I don't know what drew me to baseball as a child. Perhaps it was a warrior instinct, the visceral act of raising a plastic yellow club and striking with it; perhaps it was that football was harder to play alone. But I think the part that resonated the most with me were the plastic Frisbees, scattered in a lazy square in the yard.
Maybe it's an indication of my personality, but when I close my eyes and imagine playing baseball, I don't see myself on the mound, elevated on that central dais. I don't even think of myself batting. I never did like the tension of having two strikes on me, a single mistake away from embarrassment. Or being a strike away from having two strikes on me, really.

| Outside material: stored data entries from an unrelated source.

Tetragonal Ga8Sn from first principles

The starting structure is a calculated one from the Alexandria database (agm003300501).

r2SCAN: meta-GGA DFT (VASP), gave the structure
PBEsol: plane-wave DFT (GPAW), relaxed for itself
SevenNet-0: machine-learned potential, relaxed for itself

Computing times, on virtual CPUs of a shared AMD EPYC server
Method | k-points | One run
r2SCAN (VASP) | 7×7×7 | not given
r2SCAN (GPAW) | 7×7×7 | 2 min on 8 CPUs
PBEsol (GPAW) | 7×7×7 | 2 min on 2 CPUs
HLE17 (VASP) | 7×7×7 | not given
SevenNet-0 | n/a | under 1 s on 1 CPU
One run is the wall time to compute the 9-atom cell from scratch, at fixed geometry with those k-points, plus any analysis of its bands, orbitals and charges, which differs between methods.

The density of states is a broadened average over interpolated bands, and can be 20% or more from the value at the Fermi level itself. The k-mesh alone can make changes of about 3% in the density of states, so its trend here is hardly resolved.

Formation energy (eV/atom): r2SCAN gives 0.160, PBEsol gives 0.004, SevenNet-0 gives 0.032
Volume per atom (Å³): r2SCAN gives 19.10, PBEsol gives 18.95, SevenNet-0 gives 20.16
Bulk modulus (GPa): SevenNet-0 gives 45
Density of states at E_F (states/eV per atom): r2SCAN gives 0.37, PBEsol gives 0.38

It has no band gap in r2SCAN, and the states at the Fermi level are mainly Ga p and Ga s.

At 0 K, SevenNet-0 finds a vibration that is very soft or unstable. In r2SCAN it is unstable against its elements.

The crystal is tetragonal (I4/mmm). Its primitive cell in POSCAR format:
Ga8Sn
1.0
-4.3406 4.3406 2.2809
4.3406 -4.3406 2.2809
4.3406 4.3406 -2.2809
Ga Sn
8 1
Direct
0.3273 0.3273 0.6545
0.6727 0.6727 0.3455
0.3273 0.6727 0
0.6727 0.3273 0
0 0.3417 0.3417
0 0.6583 0.6583
0.3417 0 0.3417
0.6583 0 0.6583
0 0 0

Computed properties of Ta2V2CN3 (Pm)

Ta2V2CN3 was built from Ta2W2CN3 (Pm; itself made from WN by substitution) by replacing W by V.

Method
r2SCAN: meta-GGA DFT (our DFT code), gave the structure
PBEsol: plane-wave DFT (our DFT code), relaxed for itself

Computing times, on virtual CPUs of a shared AMD EPYC server
Method | k-points | One run
r2SCAN (our DFT code) | 7×12×7 | 1.9 min on 1 CPU
PBEsol (our DFT code) | 7×12×7 | 65 s on 1 CPU
LAK (VASP) | 7×12×7 | not given
HSE06 (our DFT code) | 6×10×6 | 83 s on 4 CPUs
PBEsol+DMFT (w2dynamics) | 12×8×8 | not given
One run is the wall time to compute the 8-atom cell from scratch, at fixed geometry with those k-points, plus any analysis of its bands, orbitals and charges, which differs between methods. DMFT's k-points and times are for primitive cells, which can have fewer atoms, and one run covers its bands and all the iterations of its loop.

The formation energy's elemental references include diamond-cubic C. The resistivity is only the part that phonons cause in a perfect, ordered crystal, by the Boltzmann equation with harmonic phonons and no thermal expansion. In tests, half of 74 compounds measured 1.1 to 2 times r2SCAN's value, or 1.2 to 2.1 times PBEsol's, in part from their defects. A quarter measured more, carbides often several times as much, and a few about a third less than was computed. Spin-orbit coupling is left out, and can matter with Ta: in tests with Ta, W, Re, Ir and Pt, leaving it out put the resistivity 4 to 36% low. The mean over directions is the inverse of the mean conductivity, and is near a polycrystal's value.

Structure
The crystal is monoclinic (Pm). Its primitive cell in JSON:
{"lattice_angstrom": [[5.691, 0.0, -0.1159], [0.0, 2.884, 0.0], [-2.8993, 0.0, 4.8759]], "species": ["C", "N", "N", "N", "Ta", "Ta", "V", "V"], "fractional": [[0.0952, 0.5, 0.9297], [0.3345, 0.0, 0.6684], [0.5769, 0.5, 0.4063], [0.8261, 0.0, 0.1649], [0.7472, 0.0, 0.7551], [0.003, 0.5, 0.4975], [0.2553, 0.0, 0.2424], [0.495, 0.5, 0.0023]]}

Properties
Property | r2SCAN | PBEsol
Formation energy (eV/atom) | −1.052 | −1.048
Volume per atom (Å³) | 9.88 | 9.73
Resistivity from phonons at 300 K (mean over directions), in μΩ cm | 36.5 | 28.1
Bulk modulus (GPa) | n/a | 338

It has no band gap in r2SCAN, and the states at the Fermi level are mainly V d and Ta d. It has none in HSE06 either. Dynamical mean-field theory (PBEsol+DMFT in w2dynamics; U = 5.8 eV and J = 0.64 eV on V d; a static U of 6 eV on N p) describes the paramagnet at 600 K. Such results depend on U and J, and some true Mott insulators stay metals. The paramagnet is a Fermi liquid. It has a mass enhancement of 1.2 and no large unscreened d moment.

Stability
At 0 K, r2SCAN finds no imaginary vibration in a supercell of 128 atoms.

Instead I'm standing on first base, off to the side, waiting for other people to act and propel me forward. There's a certain binary nature to baserunning, a lack of periphery that appeals to me: The only options are forward or backward, courage and tact. The nervous glee of scuttling forward on the starter's mark, the gunshot of a pitch sailing wide and slapping against the wooden backstop. The unconscious, instantaneous puzzle of watching a batted ball and the reaction of the fielders, visualizing the outcome, estimating the appropriate number of bases obtainable. The feeling of being important to the team, worth a fraction of run, having the potential to cross the plate and slam into the chain link fence, arms up, panting.
But my favorite part of baserunning, perhaps all of baseball, were the bases. I was instantly drawn to the idea of safety, of a threatening world that wanted to destroy you and there being a place where you're immune. Like most kids I played tag with bases, built forts, imagined force fields to protect me against other kids' imagined lasers. It's a rest, almost in the musical sense, a moment to breathe, to appreciate having accomplished that most difficult of tasks: reaching safely.
Before I even really understood the rules of the game, I felt this. I thought that once you reached a base, you could stay there forever, wait until you were ready. I liked that idea of baseball. The force out, the idea of being pushed forward, felt foreign and distasteful. It felt like being made to grow up.
Eventually we have to. In Little League you're not allowed to leave the base until the pitch crosses the plate; as you get older leading off, taking risks, is a requirement. Baserunning, once the mindless joyful sprinting of children, transformed into a calculation every bit as risky and demanding as batting, as arms and gloves caught up to legs. The world speeds up, gets difficult. This is the way of things.
Right now, in my back yard, we don't own any Frisbees. When I play baseball with my daughter, she sets the plastic ball on the tee, hits it, and then runs. Except instead of running gleefully to a base, she squeals and charges toward the ball to bring it back to me. She doesn't need bases yet, because she doesn't need safety; there's no such thing as being out, yet. I'm in no hurry to teach her. She'll discover it soon enough.